**BRIEF:**
The records follow. Filter them to the lines that hold "interface".

**DATASET:**
§
Relaxed structures: R-3m LaCuO2(11-20) on P-1 In4Sn3O12(001)

2 cells of LaCuO2(11-20) on 2 of In4Sn3O12(001), with [1-10-1] along [100]; the film is strained by +4.5% and −2.2% in the plane and −1.1% along its normal. The learned potential PET-MAD placed the film on the substrate, for up to three pairs of terminations. DFT then relaxed up to 6 Å on each side of the interface, with the rest of the substrate held and the rest of the film rigid, and the same atoms of each slab alone.

The interface (20 Cu, 32 In, 20 La, 136 O and 24 Sn atoms), relaxed in r2SCAN+rVV10:
232
Lattice="6.1776 0 0 -2.0219 12.367 0 0 0 56" pbc="T T F"
O 4.108 0.141 6.846
O 3.097 6.325 6.846
Sn 4.193 1.909 7.592
O 2.309 2.599 7.62
Sn 3.182 8.092 7.592
O 1.298 8.782 7.62
O 4.797 3.777 7.741
O 3.786 9.961 7.741
In 2.399 4.721 8.023
In 1.388 10.905 8.023
O 0.556 5.727 8.401
O -0.455 11.91 8.401
In 1.3 1.475 9.186
O 5.33 1.602 9.227
In 0.289 7.658 9.186
O 4.319 7.786 9.227
Sn -0.599 4.452 9.583
Sn -1.61 10.636 9.583
O 1.194 3.542 9.846
O 3.56 5.099 9.752
O 0.183 9.726 9.846
O 2.549 11.283 9.752
O 2.895 1.539 10.704
O 1.884 7.723 10.704
O 0.524 0.039 10.812
O -0.487 6.222 10.812
Sn 4.699 0.647 10.939
Sn 3.689 6.831 10.939
O 4.914 3.483 11.337
O 3.903 9.666 11.337
In 2.749 3.615 11.393
In 1.738 9.799 11.393
O 2.516 5.556 12.187
O 1.505 11.74 12.187
In 1.679 0.572 12.491
In 0.668 6.755 12.491
O 5.306 1.214 12.826
O 1.407 2.712 12.757
O 4.295 7.397 12.826
O 0.396 8.895 12.757
Sn -0.502 3.192 13.266
Sn -1.513 9.376 13.266
O -0.276 5.202 13.645
O -1.287 11.385 13.645
O 3.74 3.563 13.891
O 2.729 9.746 13.891
In 3.545 5.768 14.08
In 2.533 11.951 14.08
O 2.712 0.825 14.399
O 1.702 7.008 14.399
Sn 2.403 2.673 15.205
O 0.315 2.927 15.152
Sn 1.392 8.856 15.205
O -0.696 9.111 15.152
In 0.419 5.586 15.687
In -0.592 11.77 15.687
O 5.528 0.025 15.869
O 2.308 4.69 15.865
O 4.517 6.209 15.869
O 1.297 10.873 15.865
O 1.651 1.329 16.762
O 3.86 2.848 16.766
O 0.64 7.512 16.762
O 2.849 9.031 16.766
In 5.749 1.951 16.943
In 4.738 8.135 16.943
Sn 3.765 4.865 17.425
Sn 2.754 11.048 17.425
O -0.325 4.611 17.478
O -1.336 10.794 17.478
O 4.466 0.529 18.231
O 3.455 6.713 18.231
In 2.623 1.77 18.55
In 1.612 7.953 18.55
O 2.428 3.975 18.739
O 1.417 10.158 18.739
O 0.267 2.336 18.986
O -0.744 8.519 18.986
Sn 0.493 4.346 19.364
Sn -0.518 10.529 19.364
O 1.873 0.14 19.804
O 0.862 6.324 19.804
O 4.761 4.826 19.873
O 3.75 11.009 19.873
In 5.5 0.783 20.139
In 4.489 6.966 20.139
O 3.639 1.979 20.451
O 2.628 8.162 20.451
In 3.416 3.92 21.221
In 2.405 10.104 21.221
O 1.243 4.09 21.285
O 0.232 10.274 21.285
Sn 2.484 0.665 21.73
Sn 1.473 6.848 21.73
O 0.477 1.328 21.832
O -0.534 7.511 21.832
O 3.305 6 21.878
O 2.294 12.183 21.878
O 4.946 3.953 22.83
O 3.935 10.136 22.83
O 2.607 2.441 22.876
O 1.596 8.625 22.876
Sn 0.6 3.104 22.978
Sn -0.411 9.287 22.978
O 0.83 5.862 23.424
O -0.181 12.046 23.424
In 4.834 6.032 23.487
In 3.823 12.216 23.487
O 5.623 1.79 24.258
O 4.612 7.973 24.258
In 3.762 2.986 24.57
In 2.751 9.17 24.57
O 3.49 5.126 24.835
O 2.479 11.31 24.835
O 1.211 3.628 24.904
O 0.2 9.812 24.904
Sn 1.587 5.621 25.335
Sn 0.564 11.797 25.341
O 2.842 1.417 25.748
O 1.84 7.607 25.729
O -0.359 5.991 25.918
O -1.385 12.164 25.901
In 0.447 2 26.108
In -0.513 8.185 26.146
O 4.739 3.233 26.525
O 3.772 9.38 26.511
Sn 4.482 5.106 27.221
O 2.427 5.337 27.22
Sn 3.451 11.243 27.208
O 1.395 11.441 27.201
O 5.354 0.921 27.836
In 3.467 1.8 27.876
O 1.433 2.487 27.858
In 2.557 7.994 27.871
O 0.534 8.552 27.92
O 4.421 7.106 27.958
O -1.253 11.383 28.622
O -0.244 5.202 28.686
O 3.661 3.748 29.026
In 1.662 4.421 29.008
O 2.691 9.969 29.022
In 0.672 10.622 29.047
Sn 0.648 1.128 29.262
Sn -0.202 7.29 29.433
O 2.614 0.665 29.599
O 1.777 6.745 29.745
O -0.49 9.143 30.237
O 0.543 2.992 30.285
In 4.983 4.252 30.571
In 4.087 10.519 30.616
O 5.91 0.26 30.812
O 5.041 6.357 30.926
La 3.129 7.08 32.098
O 2.929 9.527 32.106
Cu 1.217 10.221 32.137
O 3.537 4.443 32.278
O -0.435 10.978 32.266
La 1.443 1.02 32.366
Cu 5.02 3.617 33.004
O 0.435 2.889 33.25
O 1.826 6.502 34.006
Cu 0.099 7.101 34.013
O 4.553 7.705 33.975
O 6.116 0.164 34.143
La 4.407 10.189 34.108
Cu 4.451 0.933 34.224
La 2.099 4.078 34.214
O 2.774 1.637 34.266
La 1.214 0.958 36.039
Relaxed structures: Y2Ge

In Y2Ge, one Ge atom in 9 (site 2 of 2) was replaced by Al, As or Pb. All runs used one cell of 27 atoms, in which the atoms and the lattice relaxed.

Y2Ge (P31m), relaxed in HSE06:
{"group": "P31m", "cell": {"a": 7.921, "c": 4.279}, "sites": [["Ge", "1a", 0, 0, 0.0002], ["Ge", "2b", "1/3", "2/3", 0.4997], ["Y", "3c", 0, 0.3996, 0], ["Y", "3c", 0, 0.7341, 0.5001]]}

Al substituting for Ge (site 2 of 2) in Y2Ge (P31m), 1 in 9, relaxed in r2SCAN:
{"group": "R3", "cell": {"a": 13.791, "c": 12.768}, "sites": [["Al", "3a", 0, 0, 0.1675], ["Ge", "3a", 0, 0, 0.4998], ["Ge", "3a", 0, 0, 0.8331], ["Ge", "9b", 0.0007, 0.6687, 0.6666], ["Ge", "9b", 0.0027, 0.3344, 0.5], ["Y", "9b", 0.0849, 0.5752, 0.8335], ["Y", "9b", 0.0873, 0.8439, 0.4986], ["Y", "9b", 0.0881, 0.8439, 0.8345], ["Y", "9b", 0.1967, 0.4629, 0.6664], ["Y", "9b", 0.1968, 0.4634, 0.0004], ["Y", "9b", 0.1985, 0.0652, 0.6666]]}

Al substituting for Ge (site 2 of 2) in Y2Ge (P31m), 1 in 9, relaxed in PBEsol:
{"group": "R3", "cell": {"a": 13.647, "c": 12.504}, "sites": [["Al", "3a", 0, 0, 0.8346], ["Ge", "3a", 0, 0, 0.1651], ["Ge", "3a", 0, 0, 0.5007], ["Ge", "9b", 0.0009, 0.6656, 0], ["Ge", "9b", 0.0024, 0.3341, 0.1667], ["Y", "9b", 0.0853, 0.5755, 0.5006], ["Y", "9b", 0.087, 0.8436, 0.1652], ["Y", "9b", 0.0883, 0.8438, 0.5008], ["Y", "9b", 0.1954, 0.4635, 0.668], ["Y", "9b", 0.1961, 0.4638, 0.3323], ["Y", "9b", 0.1979, 0.0636, 0.3331]]}

Al substituting for Ge (site 2 of 2) in Y2Ge (P31m), 1 in 9, relaxed in HSE06:
{"group": "R3", "cell": {"a": 13.791, "c": 12.803}, "sites": [["Al", "3a", 0, 0, 0.1678], ["Ge", "3a", 0, 0, 0.5001], ["Ge", "3a", 0, 0, 0.8325], ["Ge", "9b", 0.0008, 0.6691, 0.6666], ["Ge", "9b", 0.0024, 0.3345, 0.5], ["Y", "9b", 0.0849, 0.5757, 0.8335], ["Y", "9b", 0.0872, 0.8437, 0.4981], ["Y", "9b", 0.0877, 0.8439, 0.8349], ["Y", "9b", 0.1963, 0.4622, 0.6669], ["Y", "9b", 0.1968, 0.4627, 0.0004], ["Y", "9b", 0.1982, 0.0654, 0.6661]]}

As substituting for Ge (site 2 of 2) in Y2Ge (P31m), 1 in 9, relaxed in r2SCAN:
{"group": "R3", "cell": {"a": 13.704, "c": 12.799}, "sites": [["As", "3a", 0, 0, 0.1665], ["Ge", "3a", 0, 0, 0.4988], ["Ge", "3a", 0, 0, 0.8348], ["Ge", "9b", 0.0002, 0.6671, 0.6666], ["Ge", "9b", 0.0005, 0.3327, 0.1667], ["Y", "9b", 0.0877, 0.8426, 0.1667], ["Y", "9b", 0.0887, 0.5778, 0.5004], ["Y", "9b", 0.0887, 0.8443, 0.4995], ["Y", "9b", 0.1993, 0.4661, 0.6665], ["Y", "9b", 0.1996, 0.4664, 0.0003], ["Y", "9b", 0.1999, 0.4667, 0.3332]]}

As substituting for Ge (site 2 of 2) in Y2Ge (P31m), 1 in 9, relaxed in PBEsol:
{"group": "R3", "cell": {"a": 13.563, "c": 12.519}, "sites": [["As", "3a", 0, 0, 0.8332], ["Ge", "3a", 0, 0, 0.1659], ["Ge", "3a", 0, 0, 0.5011], ["Ge", "9b", 0.0003, 0.6675, 0.3333], ["Ge", "9b", 0.0005, 0.3343, 0.5], ["Y", "9b", 0.0876, 0.5788, 0.4998], ["Y", "9b", 0.0886, 0.5778, 0.8327], ["Y", "9b", 0.0887, 0.5778, 0.1674], ["Y", "9b", 0.1983, 0.0641, 0.9995], ["Y", "9b", 0.1985, 0.4677, 0.334], ["Y", "9b", 0.1987, 0.0643, 0.3332]]}

As substituting for Ge (site 2 of 2) in Y2Ge (P31m), 1 in 9, relaxed in HSE06:
{"group": "R3", "cell": {"a": 13.705, "c": 12.835}, "sites": [["As", "3a", 0, 0, 0.8332], ["Ge", "3a", 0, 0, 0.1654], ["Ge", "3a", 0, 0, 0.5015], ["Ge", "9b", 0, 0.6669, 0.3333], ["Ge", "9b", 0.0005, 0.3327, 0.8333], ["Y", "9b", 0.0876, 0.8426, 0.8332], ["Y", "9b", 0.0884, 0.844, 0.1664], ["Y", "9b", 0.0886, 0.5779, 0.167], ["Y", "9b", 0.1998, 0.4656, 0.333], ["Y", "9b", 0.2, 0.4661, 0.667], ["Y", "9b", 0.2001, 0.4661, 0.0001]]}

Pb substituting for Ge (site 2 of 2) in Y2Ge (P31m), 1 in 9, relaxed in r2SCAN:
{"group": "R3", "cell": {"a": 13.828, "c": 12.827}, "sites": [["Ge", "3a", 0, 0, 0.1659], ["Ge", "3a", 0, 0, 0.5002], ["Ge", "9b", 0.0008, 0.6656, 0.0002], ["Ge", "9b", 0.0016, 0.3349, 0.1663], ["Pb", "3a", 0, 0, 0.8322], ["Y", "9b", 0.0807, 0.5742, 0.5009], ["Y", "9b", 0.0873, 0.8437, 0.5008], ["Y", "9b", 0.0879, 0.8446, 0.1654], ["Y", "9b", 0.1938, 0.4591, 0.3307], ["Y", "9b", 0.1955, 0.461, 0.669], ["Y", "9b", 0.1985, 0.0654, 0.3338]]}

Pb substituting for Ge (site 2 of 2) in Y2Ge (P31m), 1 in 9, relaxed in PBEsol:
{"group": "R3", "cell": {"a": 13.698, "c": 12.536}, "sites": [["Ge", "3a", 0, 0, 0.4982], ["Ge", "3a", 0, 0, 0.8349], ["Ge", "9b", 0.0008, 0.665, 0.3336], ["Ge", "9b", 0.0014, 0.3347, 0.4996], ["Pb", "3a", 0, 0, 0.1652], ["Y", "9b", 0.0802, 0.5742, 0.8346], ["Y", "9b", 0.0874, 0.8435, 0.8343], ["Y", "9b", 0.0879, 0.8445, 0.4983], ["Y", "9b", 0.1932, 0.4603, 0.6637], ["Y", "9b", 0.1946, 0.462, 0.0025], ["Y", "9b", 0.197, 0.063, 0.6673]]}

Pb substituting for Ge (site 2 of 2) in Y2Ge (P31m), 1 in 9, relaxed in HSE06:
{"group": "R3", "cell": {"a": 13.829, "c": 12.853}, "sites": [["Ge", "3a", 0, 0, 0.4992], ["Ge", "3a", 0, 0, 0.8332], ["Ge", "9b", 0, 0.3318, 0.833], ["Ge", "9b", 0.0007, 0.6657, 0.3336], ["Pb", "3a", 0, 0, 0.1656], ["Y", "9b", 0.0809, 0.5742, 0.8342], ["Y", "9b", 0.0873, 0.8437, 0.8342], ["Y", "9b", 0.0878, 0.8442, 0.4988], ["Y", "9b", 0.1939, 0.4589, 0.6642], ["Y", "9b", 0.1959, 0.4608, 0.0026], ["Y", "9b", 0.1987, 0.066, 0.6668]]}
§
**COMPLETED EXERCISE:**
2 cells of LaCuO2(11-20) on 2 of In4Sn3O12(001), with [1-10-1] along [100]; the film is strained by +4.5% and −2.2% in the plane and −1.1% along its normal. The learned potential PET-MAD placed the film on the substrate, for up to three pairs of terminations. DFT then relaxed up to 6 Å on each side of the interface, with the rest of the substrate held and the rest of the film rigid, and the same atoms of each slab alone.
The interface (20 Cu, 32 In, 20 La, 136 O and 24 Sn atoms), relaxed in r2SCAN+rVV10:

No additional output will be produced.